Sir. I have no wish to trespass on Her Majesty's Government for information which it may be inconvenient for them to give at the present moment; but I am sure they will allow for the deep interest which the country must feel in the present state of public affairs. Under these circumstances I would be glad to know from the noble Lord the Secretary of State for Foreign Affairs, whether he has received any communication respecting the interview which was anticipated to take place yesterday between the Emperor of the French and the Emperor of Austria, and whether he can inform the House what has been the general consequence of that meeting?


—Sir, Her Majesty's Government have received intelligence on the subject referred to by the right hon. Gentleman. At two o'clock this day I was informed by the Ambassador of the Emperor of the French that he had received a telegram, informing him that peace between the two Emperors was signed yesterday. Since my interview with the French Ambassador I have received a telegram from Lord Cowley, and I think I cannot better satisfy the anxiety of the House than by reading the statement contained in that document:— Paris, Tuesday, 2 p. m. The following telegram has been received:— 'Valleggio, Juillet 11, 1859. The Emperor to the Empress. 'PEACE is signed between the Emperor of Austria and me. The bases of the Peace are:— 'Italian Confederation under the honorary Presidency of the Pope. 'The Emperor of Austria cedes his rights to Lombardy to the Emperor of the French, who transfers them to the King of Sardinia. 'The Emperor of Austria preserves Venice, but she will form an integral part of the Italian Confederation. 'General amnesty.' That is the whole that is stated in the telegram. I may state further, because there has been a rumour for some weeks past that whenever peace came to be signed and Lombardy should be ceded to Sardinia, France would ask as compensation for her expenses in the war to have Savoy ceded to her, that I am happy to be able to inform the House that the Emperor of the French has made no demand of that kind, and that there is every reason to suppose that he does not intend to make any addition whatever to the territory of France. This is most gratifying, because any addition to the territory of France, however insignificant, following on the war, could not fail to arouse the suspicions and jealousies of Europe. I hope, that under the present circumstances, the noble Lord the Member for Haddingtonshire (Lord Elcho) will not persevere in the notice of Motion which he has put on the paper, and that he will give the House to understand that it is not his intention to persevere in it.
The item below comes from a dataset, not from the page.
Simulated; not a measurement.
{"formula": "Ca(OH)2", "space_group": "P-3m1", "property": "the electronic and static permittivities, Born charges and optical vibrations at Γ", "method": {"name": "the dielectric response, starting from the crystal as relaxed in r²SCANh", "program": "our DFT code", "run_in": "r²SCANh", "as_run": ["Our DFT code calculated the response to a field and the vibrations at Γ by perturbation theory in r²SCANh, for the relaxed crystal."], "by_quantity": ["birefringence: r²SCANh, of the electrons alone, at long wavelengths; in size", "refractive index: r²SCANh, of the electrons alone, at long wavelengths"], "in_general": "Perturbation theory gives the electronic permittivity and, except in most magnets, the Born charges. Where it can't take the ground state's functional, another stands in. Harmonic vibrations give the ions' part. Against measurements, r²SCAN's electronic permittivity was typically 5% off (HSE06's 2%), at worst 31% high or 66% low, and the top frequency 3%. Across 120 crystals, r²SCAN's static permittivity was typically 4% off below 20, and 21% above. Our DFT code gives the electrons' response and force constants. A repeat uses VASP. Our own scripts take slopes where runs give only forces or Berry phases, impose symmetry and sum rules, find the modes, and apply Gonze and Lee's formulas."}, "notes": ["Our DFT code calculated the response to a field and the vibrations at Γ by perturbation theory in r²SCANh, for the relaxed crystal."], "values": {"electronic_permittivity": 2.48, "static_permittivity": 8.2, "refractive_index": 1.573, "birefringence": 0.043, "lowest_optical_vibration_at_Γ_in_cm⁻¹": 256, "highest_vibration_at_Γ_without_the_longitudinal_shift_in_cm⁻¹": 3855, "highest_vibration_at_Γ_with_the_longitudinal_shift_in_cm⁻¹": 3866}, "structure": {"cell": {"a": 3.579, "c": 4.846}, "sites": [["Ca", "1a", 0, 0, 0], ["O", "2d", "1/3", "2/3", 0.2357], ["H", "2d", "1/3", "2/3", 0.4336]], "relaxed_in": "r²SCANh", "starting_structure": "a measured one from the Crystallography Open Database"}, "notes_on_the_results": {"notes": ["Electronic permittivity ε∞, with the ions held: 2.52 in the plane of a and b and 2.39 along c, with a mean of 2.48. Well below the gap and above the vibrations, the mean gives a refractive index of 1.573, and the birefringence is 0.043, with the lower index for a field along c.", "Born charges in e, as means over directions: Ca +2.25, O −1.48, H +0.35.", "Static permittivity, with the ions free and the cell held: 10.2 in the plane of a and b and 4.07 along c, with a mean of 8.18. Of the 5.70 that the ions add to the mean, 4.26 comes from the vibration at 287 cm⁻¹ (kinetic energy 57% O and 40% Ca), 0.88 from that at 357 cm⁻¹ (94% H) and 0.56 from that at 354 cm⁻¹ (51% O and 46% Ca). The polar vibrations' mean frequency, weighted by what each adds and taken over inverse squares, is 301 cm⁻¹.", "Optical vibrations at Γ, without the longitudinal shift, in cm⁻¹: 256 (×2), 287* (×2), 354*, 357* (×2), 372, 707 (×2), 3836, 3855*. Those marked * are infrared-active. The lowest one's kinetic energy is 99% O, and the highest one's 94% H. With the field that a long polar wave brings, the highest frequency in any direction is 3866 cm⁻¹."]}, "run_times": {"this_calculation": ["Our DFT code, r²SCANh DFPT Γ-point phonons with their ground state (5 atoms, 240 k-points): 79 s on 16 vCPUs (Intel Xeon).", "Our DFT code, r²SCANh single point (5 atoms, 48 k-points): 3 s on 16 vCPUs (AMD EPYC).", "Our DFT code, r²SCANh DFPT permittivity and Born charges with their ground state (5 atoms, 48 k-points): 25 s on 16 vCPUs (AMD EPYC).", "Together these used 29 vCPU-minutes."]}}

In reply to the appeal made to me by my noble Friend the Secretary of State for Foreign Affairs, I wish to state that though I cannot admit as a general proposition that the Members of this House, or this House itself, is to be debarred from expressing an opinion on matters of this nature, I shall not press the Motion that stands in my name for Thursday next. I shall, therefore, on that day, ask for leave to withdraw it. But I reserve to myself the right, if it appears to me desirable to exercise it, of explaining in a few words what the motive was which induced me to place that notice on the paper.